* _Exercise instructions_: Extract from the entries below, exactly as given, only the lines from the line containing "With GGA-PBEsol, we obtain for monoclinic" to the line containing "Calculations on monoclinic GaAlPSb", both lines included.

[Collected data]
···

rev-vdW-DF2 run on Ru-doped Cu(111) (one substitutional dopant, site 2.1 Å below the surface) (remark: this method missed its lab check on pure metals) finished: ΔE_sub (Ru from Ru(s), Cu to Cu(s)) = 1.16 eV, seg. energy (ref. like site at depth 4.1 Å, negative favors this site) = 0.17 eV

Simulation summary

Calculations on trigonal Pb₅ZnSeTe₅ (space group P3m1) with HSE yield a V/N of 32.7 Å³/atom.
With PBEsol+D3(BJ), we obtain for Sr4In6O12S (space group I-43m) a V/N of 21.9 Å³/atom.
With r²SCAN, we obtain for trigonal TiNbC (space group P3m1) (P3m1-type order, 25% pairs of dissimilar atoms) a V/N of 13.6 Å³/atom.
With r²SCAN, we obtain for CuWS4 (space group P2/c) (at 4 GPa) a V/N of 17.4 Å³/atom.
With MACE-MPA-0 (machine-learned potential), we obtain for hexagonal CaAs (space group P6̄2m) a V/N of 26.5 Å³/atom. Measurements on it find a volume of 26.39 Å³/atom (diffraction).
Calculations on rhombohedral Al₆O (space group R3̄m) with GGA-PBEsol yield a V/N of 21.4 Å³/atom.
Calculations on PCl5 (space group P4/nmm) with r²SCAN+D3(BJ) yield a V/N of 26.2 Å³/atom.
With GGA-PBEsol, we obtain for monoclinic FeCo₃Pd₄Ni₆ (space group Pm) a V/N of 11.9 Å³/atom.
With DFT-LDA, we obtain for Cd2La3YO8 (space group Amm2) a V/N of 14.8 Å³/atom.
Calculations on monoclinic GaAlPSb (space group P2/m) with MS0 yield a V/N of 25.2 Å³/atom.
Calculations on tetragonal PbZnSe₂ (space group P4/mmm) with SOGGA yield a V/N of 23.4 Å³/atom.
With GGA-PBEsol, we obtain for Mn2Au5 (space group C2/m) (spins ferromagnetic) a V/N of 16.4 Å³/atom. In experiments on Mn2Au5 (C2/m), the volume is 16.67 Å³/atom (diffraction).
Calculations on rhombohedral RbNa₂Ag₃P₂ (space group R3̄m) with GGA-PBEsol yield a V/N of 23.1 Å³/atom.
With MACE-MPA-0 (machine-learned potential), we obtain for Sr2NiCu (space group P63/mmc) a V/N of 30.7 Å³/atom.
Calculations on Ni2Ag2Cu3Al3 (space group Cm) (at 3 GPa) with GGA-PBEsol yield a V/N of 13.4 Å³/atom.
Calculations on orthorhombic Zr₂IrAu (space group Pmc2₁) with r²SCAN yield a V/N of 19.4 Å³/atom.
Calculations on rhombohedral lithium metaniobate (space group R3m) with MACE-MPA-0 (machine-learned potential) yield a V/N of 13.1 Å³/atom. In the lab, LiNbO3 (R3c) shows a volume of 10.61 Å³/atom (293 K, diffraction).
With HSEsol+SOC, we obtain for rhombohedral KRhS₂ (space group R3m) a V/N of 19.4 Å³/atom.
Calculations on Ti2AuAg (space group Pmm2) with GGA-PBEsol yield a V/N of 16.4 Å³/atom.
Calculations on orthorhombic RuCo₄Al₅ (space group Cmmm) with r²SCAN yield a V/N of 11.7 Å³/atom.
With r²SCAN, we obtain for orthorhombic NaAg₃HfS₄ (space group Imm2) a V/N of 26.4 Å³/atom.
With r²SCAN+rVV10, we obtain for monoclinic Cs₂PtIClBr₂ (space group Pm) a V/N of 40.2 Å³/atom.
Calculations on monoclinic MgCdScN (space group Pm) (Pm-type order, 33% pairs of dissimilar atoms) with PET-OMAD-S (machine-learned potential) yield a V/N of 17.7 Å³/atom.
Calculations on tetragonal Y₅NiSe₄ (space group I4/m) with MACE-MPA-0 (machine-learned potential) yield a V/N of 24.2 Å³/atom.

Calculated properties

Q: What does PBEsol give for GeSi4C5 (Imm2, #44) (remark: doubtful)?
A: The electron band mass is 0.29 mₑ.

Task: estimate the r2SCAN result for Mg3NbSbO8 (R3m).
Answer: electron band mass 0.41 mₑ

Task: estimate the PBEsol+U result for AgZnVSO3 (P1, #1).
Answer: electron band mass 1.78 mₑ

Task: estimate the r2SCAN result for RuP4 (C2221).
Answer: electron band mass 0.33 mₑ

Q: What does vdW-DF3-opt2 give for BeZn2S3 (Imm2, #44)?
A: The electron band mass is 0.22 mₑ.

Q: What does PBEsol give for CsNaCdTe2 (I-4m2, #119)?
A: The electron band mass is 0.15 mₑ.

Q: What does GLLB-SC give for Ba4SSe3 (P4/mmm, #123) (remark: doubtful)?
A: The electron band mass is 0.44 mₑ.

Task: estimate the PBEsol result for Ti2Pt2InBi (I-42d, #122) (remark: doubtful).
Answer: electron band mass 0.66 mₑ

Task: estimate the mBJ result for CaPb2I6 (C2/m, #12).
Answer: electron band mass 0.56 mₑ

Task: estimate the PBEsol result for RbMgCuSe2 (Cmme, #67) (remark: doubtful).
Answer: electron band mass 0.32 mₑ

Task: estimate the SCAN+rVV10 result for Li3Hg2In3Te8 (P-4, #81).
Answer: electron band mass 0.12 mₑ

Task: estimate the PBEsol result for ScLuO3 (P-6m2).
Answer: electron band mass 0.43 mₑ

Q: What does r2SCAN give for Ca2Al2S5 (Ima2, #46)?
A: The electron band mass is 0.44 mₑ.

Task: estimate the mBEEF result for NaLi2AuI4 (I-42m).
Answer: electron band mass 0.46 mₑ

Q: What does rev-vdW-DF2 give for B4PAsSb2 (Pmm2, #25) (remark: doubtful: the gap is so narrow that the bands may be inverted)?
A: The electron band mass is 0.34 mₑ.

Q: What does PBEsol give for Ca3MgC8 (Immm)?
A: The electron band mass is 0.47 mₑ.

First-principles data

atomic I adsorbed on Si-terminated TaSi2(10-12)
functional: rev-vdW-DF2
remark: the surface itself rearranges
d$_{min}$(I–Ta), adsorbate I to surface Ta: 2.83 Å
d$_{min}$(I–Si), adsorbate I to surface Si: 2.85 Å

···

* _Task output_:
With GGA-PBEsol, we obtain for monoclinic FeCo₃Pd₄Ni₆ (space group Pm) a V/N of 11.9 Å³/atom.
With DFT-LDA, we obtain for Cd2La3YO8 (space group Amm2) a V/N of 14.8 Å³/atom.
Calculations on monoclinic GaAlPSb (space group P2/m) with MS0 yield a V/N of 25.2 Å³/atom.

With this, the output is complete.